**ACTION ITEM**: Whenever a line in the records below holds the string "mean", copy it out.

(Saved data entries)

------------------------------

Formula	Symmetry	Case	Method	Remark	Result
monoclinic O2Zr	-	F–vacancy complex (F_O–V_O), charge 0, spin 1/2, on the O site with 4 Zr at a mean 2.21 Å and the O site with 3 Zr at a mean 2.09 Å, about C1 symmetry, nucleus: Zr with 7 O at 2.04 to 2.29 Å, 5.81 Å from the atom with the most spin	r2SCAN on HSE06 geometries	not checked against measurements	e²qQ/h (⁹¹Zr) -23.7 MHz
HfZrO4	Pc	vacancy of Hf, polar orthorhombic phase, Hf and Zr in alternate (001) planes, charge -3, spin 1/2, about C1 symmetry, nucleus: Zr with 7 O at 2.00 to 2.31 Å, 2.14 Å from the atom with the most spin	HSE06	this charge is never the stable one	e²qQ/h (⁹¹Zr) 22.8 MHz; electric field gradient asymmetry parameter 0.70; net unpaired spin inside the atomic Voronoi polyhedron -0.010 electrons; net s-electron spin within the atom's projector augmented-wave sphere -0.003 electrons; Nd↑ − Nd↓ in the atom's PAW sphere -0.008 electrons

B2 MgAg (space group Pm-3m) / DFT-PBEsol / mean atomic volume: 17.7 A^3/atom; vs experiment: volume 18.16 Å³/atom (diffraction)
ordered ZnS0.5Se0.5 (space group P-4m2, #115), -2% biaxial strain in the (001) plane / DFT-PBEsol / mean atomic volume: 20.3 A^3/atom
AgAl3 (space group I4/mmm) / EAM (force field) / mean atomic volume: 16.7 A^3/atom
In3NP2 (space group P3m1, #156) / DFT (LDA) / mean atomic volume: 21.1 A^3/atom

------------------------------

**TASK RESULT**:
monoclinic O2Zr	-	F–vacancy complex (F_O–V_O), charge 0, spin 1/2, on the O site with 4 Zr at a mean 2.21 Å and the O site with 3 Zr at a mean 2.09 Å, about C1 symmetry, nucleus: Zr with 7 O at 2.04 to 2.29 Å, 5.81 Å from the atom with the most spin	r2SCAN on HSE06 geometries	not checked against measurements	e²qQ/h (⁹¹Zr) -23.7 MHz
B2 MgAg (space group Pm-3m) / DFT-PBEsol / mean atomic volume: 17.7 A^3/atom; vs experiment: volume 18.16 Å³/atom (diffraction)
ordered ZnS0.5Se0.5 (space group P-4m2, #115), -2% biaxial strain in the (001) plane / DFT-PBEsol / mean atomic volume: 20.3 A^3/atom
AgAl3 (space group I4/mmm) / EAM (force field) / mean atomic volume: 16.7 A^3/atom
In3NP2 (space group P3m1, #156) / DFT (LDA) / mean atomic volume: 21.1 A^3/atom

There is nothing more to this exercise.